An unemployed Dutch bricklayer who was made a scapegoat for one of the defining moments of modern German history has been pardoned 75 years later.
Marinus van der Lubbe, 24, was beheaded after being convicted of setting the Reichstag on fire, an event Adolf Hitler used as a pretext to suspend civil liberties and start a dictatorship.
But Van de Lubbe's conviction has been overturned by the federal prosecutor, Monika Harms, after a lawyer in Berlin alerted her to the fact that he had yet to be exonerated under a law passed in 1998. The law allowed pardons for people convicted of crimes under the Nazis, based on the concept that Nazi law "went against the basic ideas of justice."
The exoneration is only symbolic and will not lead to compensation for his heirs.
Police arrested Van der Lubbe in the burning building and he is said to have confessed to starting the fire to encourage a workers' uprising against the Nazis.

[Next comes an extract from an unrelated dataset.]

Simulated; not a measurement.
{"formula": "Sc4RhIn12", "space_group": "Im-3m", "property": "electric field gradients and quadrupole couplings", "method": {"name": "r²SCAN", "program": "dft", "known_error": "In our tests on 74 crystals, 83 quadrupole couplings of various elements lay typically 10% from the measured ones, and within 25% four times in five, though small ones can be far off."}, "notes": ["The gradients are for atoms at rest. Vzz is the tensor's principal value of largest size. A coupling is the size of eQVzz/h, for the isotope's tabulated quadrupole moment Q (Stone, IAEA, INDC(NDS)-0833, 2021). A site's number counts its element's sites in the structure's order.", "Spin–orbit coupling is left out, which can move the gradients at and beside In. In our tests it moved some heavy elements' by next to nothing, and Bi's in Bi₂Se₃ by over half."], "caution": "Some of these results are doubtful; see the notes after them.", "values": {"sites": {"Sc": {"Vzz_1e21_V_per_m2": 1.68, "asymmetry": 0.0, "isotope": "45Sc", "quadrupole_coupling_size_MHz": 8.93, "highest_NQR_line_MHz": 1.91}, "Rh": {"Vzz_1e21_V_per_m2": 0.0}, "In1": {"Vzz_1e21_V_per_m2": 9.16, "asymmetry": 0.0, "Vzz_axis": "along ⟨100⟩", "isotope": "115In", "quadrupole_coupling_size_MHz": 171, "highest_NQR_line_MHz": 28.5}, "In2": {"Vzz_1e21_V_per_m2": -5.39, "asymmetry": 0.0, "Vzz_axis": "along ⟨100⟩ (towards a neighbouring Rh)", "isotope": "115In", "quadrupole_coupling_size_MHz": 101, "highest_NQR_line_MHz": 16.8}}}, "structure": {"cell": {"a": 9.154}, "sites": [["Sc", "8c", 0.25, 0.25, 0.25], ["Rh", "2a", 0, 0, 0], ["In", "12d", 0.25, 0, 0.5], ["In", "12e", 0.2813, 0, 0]], "relaxed_in": "r²SCAN", "starting_structure": "a guess, made by putting other elements into a known structure and scaling its cell"}, "ground_state": {"method": "r²SCAN", "program": "dft", "energy_above_hull_meV_per_atom": 76, "magnetic_order": "none"}, "notes_on_the_results": {"notes": ["By Löwdin's projections, In1's p orbital along the axis of Vzz holds 0.60 electrons, and the two across it 0.78 each on average; In2's p orbital along the axis of Vzz holds 0.70 electrons, and the two across it 0.74 each on average. These counts move charge from anions to cations, so they compare only between sites with like neighbours, and to about 0.03 electron. In our tests an imbalance of under 0.2 electron followed the gradient poorly.", "At Sc, a coarser mesh of k-points may change the gradient by up to a quarter, or by 0.04 × 10²¹ V/m² where it is small."]}, "run_times": {"this_property": ["r²SCAN single point with electric field gradients (17 atoms, 8×8×8 k-mesh): 8 s on 16 vCPUs (AMD EPYC).", "r²SCAN single point with electric field gradients (17 atoms, 7×7×7 k-mesh): 12 s on 4 vCPUs (AMD EPYC).", "r²SCAN single point (17 atoms, 9×9×9 k-mesh): 14 s on 16 vCPUs (AMD EPYC).", "Together these used 6.7 vCPU-minutes."]}}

Historians remain divided over the event. The Nazis said it was a communist plot. Most historians agreement that Van der Lubbe was involved in the fire, but whether he acted alone is still open to debate.
Following the attack in February 1933, the Communist Party was banned and Nazi opponents were brutally suppressed. In one night 1,500 communist functionaries were arrested.
Van der Lubbe went on trial in 1933 with four others, charged with arson and attempting to overthrow the government. Only Van der Lubbe was convicted. He was executed in 1934.